Greenhouse, I’ll note, does not offer her own view of when “the life of each human being begins.” Perhaps that’s because she can’t offer a coherent alternative. Or perhaps it’s because, under her commitment to abortion rights, she thinks it immaterial that abortion kills the life of the in utero human being. Or perhaps both.

3. Greenhouse asserts, more broadly, that “the United States is reconfiguring itself into a theocracy that would have appalled our Founding Fathers.” In the context of her wild Establishment Clause claim, it’s clear that the first half of her assertion—that “the United States is reconfiguring itself into a theocracy”—encapsulates her indefensible position that legislators can’t act on religiously based moral understandings of right and wrong. So much for her incendiary rhetoric of “theocracy.”

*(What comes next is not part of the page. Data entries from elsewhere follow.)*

Relaxed surfaces of CaIrIn2 (Pnma)

Miller indices refer to the conventional cell with roughly a = 16.0 Å, b = 7.8 Å, c = 5.7 Å. A slab's termination, or an adsorbate's site, needn't be the most stable one. Unless it was free, the lattice is the bulk crystal's, which may come from another functional.

A (101) slab with Ca2In4 beyond the crystal's formula (16 Ca, 32 In and 14 Ir atoms), relaxed in r2SCAN:
62
Lattice="7.8377 0 0 0 16.9664 0 0 0 24.7626" pbc="T T F"
Ca 5.878 5.12 7.753
Ca 5.878 0.821 7.967
Ca 5.878 13.404 8.098
In 4.342 10.189 8.191
In 7.415 10.189 8.191
In 0.444 7.277 8.371
In 3.475 7.277 8.371
In 0.484 3.02 8.573
In 3.435 3.02 8.573
In 0.486 15.636 8.717
In 3.433 15.636 8.717
Ca 1.959 12.364 8.962
Ir 1.959 9.421 9.202
Ir 1.959 5.231 9.316
Ir 1.959 0.855 9.357
Ir 5.878 3.028 9.841
Ir 5.878 15.649 10.044
Ir 5.878 11.401 10.124
Ca 5.878 8.291 10.536
In 4.32 5.177 10.709
In 7.437 5.177 10.709
In 4.296 0.89 10.824
In 7.46 0.89 10.824
In 4.314 13.547 10.979
In 7.442 13.547 10.979
In 0.411 10.468 11.251
In 3.508 10.468 11.251
Ca 1.959 7.428 11.491
Ca 1.959 2.998 11.65
Ca 1.959 15.822 11.872
Ir 1.959 12.664 12.053
Ir 5.878 6.24 12.71
Ca 5.878 3.082 12.891
Ca 5.878 15.907 13.113
Ca 5.878 11.477 13.271
In 4.33 8.436 13.511
In 7.427 8.436 13.511
In 0.396 5.357 13.783
In 3.523 5.357 13.783
In 0.378 1.048 13.939
In 3.541 1.048 13.939
In 0.401 13.727 14.053
In 3.518 13.727 14.053
Ca 1.959 10.614 14.227
Ir 1.959 7.504 14.639
Ir 1.959 3.256 14.719
Ir 1.959 15.876 14.921
Ir 5.878 1.083 15.406
Ir 5.878 13.673 15.447
Ir 5.878 9.483 15.561
Ca 5.878 6.54 15.8
In 4.405 3.268 16.045
In 7.352 3.268 16.045
In 4.403 15.884 16.19
In 7.354 15.884 16.19
In 4.363 11.627 16.391
In 7.394 11.627 16.391
In 0.423 8.716 16.572
In 3.496 8.716 16.572
Ca 1.959 5.501 16.664
Ca 1.959 1.117 16.795
Ca 1.959 13.784 17.009

A (101) slab with Ca2In6 beyond the crystal's formula (16 Ca, 34 In and 14 Ir atoms), relaxed in r2SCAN:
64
Lattice="7.8377 0 0 0 16.9664 0 0 0 25.3333" pbc="T T F"
In 5.878 8.03 7.066
Ca 5.878 4.975 7.89
Ca 5.878 0.788 8.262
In 4.33 10.264 8.444
In 7.427 10.264 8.444
Ca 5.878 13.41 8.394
In 0.462 7.242 8.575
In 3.457 7.242 8.575
In 0.489 2.995 8.853
In 3.43 2.995 8.853
In 0.478 15.619 9.028
In 3.441 15.619 9.028
Ca 1.959 12.368 9.236
Ir 1.959 9.403 9.483
Ir 1.959 5.209 9.592
Ir 1.959 0.829 9.66
Ir 5.878 2.998 10.11
Ir 5.878 11.435 10.438
Ir 5.878 15.637 10.358
Ca 5.878 8.334 10.836
In 4.335 5.172 10.941
In 7.422 5.172 10.941
In 4.3 0.877 11.121
In 7.457 0.877 11.121
In 4.314 13.549 11.316
In 7.443 13.549 11.316
In 0.414 10.493 11.531
In 3.505 10.493 11.531
Ca 1.959 7.427 11.71
Ca 1.959 3.003 11.908
Ca 1.959 15.815 12.183
Ir 1.959 12.664 12.376
Ir 5.878 6.241 12.957
Ca 5.878 3.09 13.15
Ca 5.878 15.902 13.425
Ca 5.878 11.477 13.624
In 4.333 8.411 13.803
In 7.424 8.411 13.803
In 0.395 5.355 14.018
In 3.524 5.355 14.018
In 0.381 1.061 14.212
In 3.538 1.061 14.212
In 0.416 13.733 14.392
In 3.503 13.733 14.392
Ca 1.959 10.57 14.497
Ir 1.959 7.47 14.895
Ir 1.959 3.267 14.975
Ir 1.959 15.907 15.223
Ir 5.878 1.109 15.673
Ir 5.878 13.695 15.742
Ir 5.878 9.502 15.85
Ca 5.878 6.537 16.098
In 4.397 3.285 16.305
In 7.36 3.285 16.305
In 4.408 15.91 16.48
In 7.349 15.91 16.48
In 4.381 11.662 16.758
In 7.376 11.662 16.758
Ca 1.959 5.495 16.94
In 0.411 8.64 16.889
In 3.508 8.64 16.889
Ca 1.959 1.15 17.071
Ca 1.959 13.929 17.443
In 1.959 10.874 18.268

A (101) slab with Ca4In4 beyond the crystal's formula (18 Ca, 32 In and 14 Ir atoms), relaxed in r2SCAN:
64
Lattice="7.8377 0 0 0 16.9664 0 0 0 26.8641" pbc="T T F"
Ca 1.959 15.747 7.791
Ca 5.878 3.116 8.783
Ca 5.878 15.883 9.055
In 4.342 8.268 9.233
In 7.414 8.268 9.233
Ca 5.878 11.529 9.152
In 0.432 5.349 9.425
In 3.487 5.349 9.425
In 0.438 1.115 9.586
In 3.481 1.115 9.586
In 0.418 13.674 9.754
In 3.501 13.674 9.754
Ca 1.959 10.458 9.987
Ir 1.959 7.491 10.228
Ir 1.959 3.31 10.369
Ir 1.959 15.889 10.455
Ir 5.878 1.121 11.018
Ir 5.878 9.471 11.159
Ir 5.878 13.682 11.243
Ca 5.878 6.384 11.586
In 4.313 3.27 11.745
In 7.444 3.27 11.745
In 4.316 15.917 11.89
In 7.44 15.917 11.89
In 4.289 11.594 12.024
In 7.468 11.594 12.024
In 0.412 8.533 12.293
In 3.507 8.533 12.293
Ca 1.959 5.502 12.542
Ca 1.959 1.102 12.662
Ca 1.959 13.833 12.884
Ir 1.959 10.695 13.144
Ir 5.878 4.333 13.72
Ca 5.878 1.195 13.98
Ca 5.878 13.926 14.202
Ca 5.878 9.526 14.322
In 4.331 6.496 14.571
In 7.426 6.496 14.571
In 0.37 3.434 14.84
In 3.549 3.434 14.84
In 0.397 16.078 14.975
In 3.522 16.078 14.975
In 0.394 11.758 15.119
In 3.525 11.758 15.119
Ca 1.959 8.645 15.278
Ir 1.959 1.346 15.621
Ir 1.959 5.557 15.706
Ir 1.959 13.907 15.846
Ir 5.878 16.106 16.409
Ir 5.878 11.719 16.495
Ir 5.878 7.537 16.636
Ca 5.878 4.571 16.877
In 4.337 1.355 17.111
In 7.42 1.355 17.111
In 4.357 13.914 17.278
In 7.4 13.914 17.278
In 4.351 9.68 17.44
In 7.406 9.68 17.44
In 0.423 6.761 17.632
In 3.495 6.761 17.632
Ca 1.959 3.499 17.712
Ca 1.959 16.112 17.809
Ca 1.959 11.912 18.081
Ca 5.878 16.248 19.073

A (101) slab with In6 beyond the crystal's formula (14 Ca, 34 In and 14 Ir atoms), relaxed in r2SCAN:
62
Lattice="7.8377 0 0 0 16.9664 0 0 0 24.7626" pbc="T T F"
Ca 5.878 0.895 7.948
In 5.878 5.14 7.903
Ca 5.878 13.394 8.039
In 4.343 10.122 8.184
In 7.413 10.122 8.184
In 0.404 7.138 8.409
In 3.515 7.138 8.409
In 0.475 3.095 8.618
In 3.444 3.095 8.618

The historical amnesia reflected in Greenhouse’s claim that “our Founding Fathers” would have been “appalled” by legislators’ reliance on religiously founded moral understandings is astounding. I’ll limit myself to a few examples (and note that Greenhouse offers none in support of her claim).

In his Farewell Address, George Washington famously declared:

Of all the dispositions and habits which lead to political prosperity, religion and morality are indispensable supports. In vain would that man claim the tribute of patriotism, who should labor to subvert these great pillars of human happiness, these firmest props of the duties of men and citizens. The mere politician, equally with the pious man, ought to respect and to cherish them. A volume could not trace all their connections with private and public felicity. Let it simply be asked: Where is the security for property, for reputation, for life, if the sense of religious obligation desert the oaths which are the instruments of investigation in courts of justice? And let us with caution indulge the supposition that morality can be maintained without religion. Whatever may be conceded to the influence of refined education on minds of peculiar structure, reason and experience both forbid us to expect that national morality can prevail in exclusion of religious principle.

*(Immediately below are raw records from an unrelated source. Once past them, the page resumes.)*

Relaxed structures from a DFT study of these cases:
- RuO4 adsorbed on a full inhibitor layer of 1-hexyne (bound by BuCCH → C6H9* + ½ H2; 6.1 per nm²) on bare Cu(111)
- the reaction RuO4 → RuO3* + O* at a full inhibitor layer of 1-hexyne (bound by BuCCH → C6H9* + ½ H2; 6.1 per nm²) on bare Cu(111)
- the reaction RuO4 → RuO4* (between the inhibitors) at a full inhibitor layer of 1-hexyne (bound by BuCCH → C6H9* + ½ H2; 6.1 per nm²) on bare Cu(111)
- the reaction [C6H8]H* + RuO4 → [C6H8]ORuO2(OH)* at a full inhibitor layer of 1-hexyne (bound by BuCCH → C6H9* + ½ H2; 6.1 per nm²) on bare Cu(111)
- RuO4 adsorbed on a full inhibitor layer of 1-hexyne (bound by BuCCH → C6H9* + ½ H2; 6.1 per nm²), less one molecule per cell, on bare Cu(111)
- the reaction RuO4 → RuO3* + O* at a full inhibitor layer of 1-hexyne (bound by BuCCH → C6H9* + ½ H2; 6.1 per nm²), less one molecule per cell, on bare Cu(111)

They can include metastable forms and reference structures, such as a clean host or a free molecule. Learned potentials proposed many of the starting structures, and made any amorphous part.

A slab (C48Cu108H72O4Ru), relaxed in r2SCAN+rVV10 with the first 54 atoms held:
233
Lattice="13.0813 0 0 -6.5407 11.3288 0 0 0 27.5" pbc="T T F"
Cu 2.907 0 6
Cu 7.267 0 6
Cu 11.628 0 6
Cu 0.727 1.259 6
Cu 5.087 1.259 6
Cu 9.448 1.259 6
Cu -1.454 2.518 6
Cu 2.907 2.518 6
Cu 7.267 2.518 6
Cu 0.727 3.776 6
Cu 5.087 3.776 6
Cu 9.448 3.776 6
Cu -1.454 5.035 6
Cu 2.907 5.035 6
Cu 7.267 5.035 6
Cu -3.634 6.294 6
Cu 0.727 6.294 6
Cu 5.087 6.294 6
Cu -1.454 7.553 6
Cu 2.907 7.553 6
Cu 7.267 7.553 6
Cu -3.634 8.811 6
Cu 0.727 8.811 6
Cu 5.087 8.811 6
Cu -5.814 10.07 6
Cu -1.453 10.07 6
Cu 2.907 10.07 6
Cu 1.454 0 8.055
Cu 5.814 0 8.055
Cu 10.174 0 8.055
Cu -0.727 1.259 8.055
Cu 3.634 1.259 8.055
Cu 7.994 1.259 8.055
Cu 1.454 2.518 8.055
Cu 5.814 2.518 8.055
Cu 10.174 2.518 8.055
Cu -0.727 3.776 8.055
Cu 3.634 3.776 8.055
Cu 7.994 3.776 8.055
Cu -2.907 5.035 8.055
Cu 1.454 5.035 8.055
Cu 5.814 5.035 8.055
Cu -0.727 6.294 8.055
Cu 3.634 6.294 8.055
Cu 7.994 6.294 8.055
Cu -2.907 7.553 8.055
Cu 1.454 7.553 8.055
Cu 5.814 7.553 8.055
Cu -5.087 8.811 8.055
Cu -0.727 8.811 8.055
Cu 3.634 8.811 8.055
Cu -2.907 10.07 8.055
Cu 1.454 10.07 8.055
Cu 5.814 10.07 8.055
Cu 2.166 1.246 10.093
Cu 10.892 1.244 10.08
Cu 6.532 1.253 10.069
Cu 0.045 2.516 10.123
Cu 4.358 2.502 10.107
Cu 8.703 2.512 10.108
Cu 2.178 3.772 10.137
Cu 6.541 3.781 10.118
Cu 10.88 3.777 10.086
Cu -0.01 5.012 10.119
Cu 4.333 5.031 10.094
Cu 8.71 5.012 10.097
Cu -2.192 6.284 10.138
Cu 2.172 6.284 10.122
Cu 6.521 6.298 10.11
Cu -0.014 7.536 10.13
Cu 4.337 7.542 10.13
Cu 8.697 7.542 10.121
Cu -2.189 8.802 10.063
Cu 2.174 8.807 10.07
Cu 6.545 8.785 10.095
Cu -4.356 10.055 10.123
Cu -0.002 10.05 10.112
Cu 4.369 10.06 10.109
Cu -6.531 11.324 10.123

Here’s a passage from Washington’s first inaugural address:

[I]t would be peculiarly improper to omit in this first official act my fervent supplications to that Almighty Being who rules over the universe, who presides in the councils of nations, and whose providential aids can supply every human defect, that His benediction may consecrate to the liberties and happiness of the people of the United States a Government instituted by themselves for these essential purposes.

As the Supreme Court recounted in Lynch v. Donnelly (1984):

The day after the First Amendment was proposed, Congress urged President Washington to proclaim a day of public thanksgiving and prayer, to be observed by acknowledging with grateful hearts the many and signal favours of Almighty God. President Washington proclaimed November 26, 1789, a day of thanksgiving to offer our prayers and supplications to the Great Lord and Ruler of Nations, and beseech Him to pardon our national and other transgressions.

Thomas Jefferson prayed in his first inaugural address that God guide government leaders in making public policy: “May that Infinite Power which rules the destinies of the universe lead our councils to what is best.” Likewise, in his second inaugural address, Jefferson asked Americans “to join in supplications with me that He will so enlighten the minds of your servants, guide their councils, and prosper their measures that whatsoever they do shall result in your good, and shall secure to you the peace, friendship, and approbation of all nations.”

What would have “appalled” most or all of the Founding Fathers is Greenhouse’s postmodern notion that it is illegitimate for legislators to seek to do “God’s will.” (To be clear, doing God’s will isn’t, in the understanding of most religious believers, remotely equivalent to having the law compel all good and punish all evil. A sound understanding of separation of church and state is supported by Christian teaching, and religious believers have also long understood God’s will to take into account prudential limits on what legislation should aim to achieve.)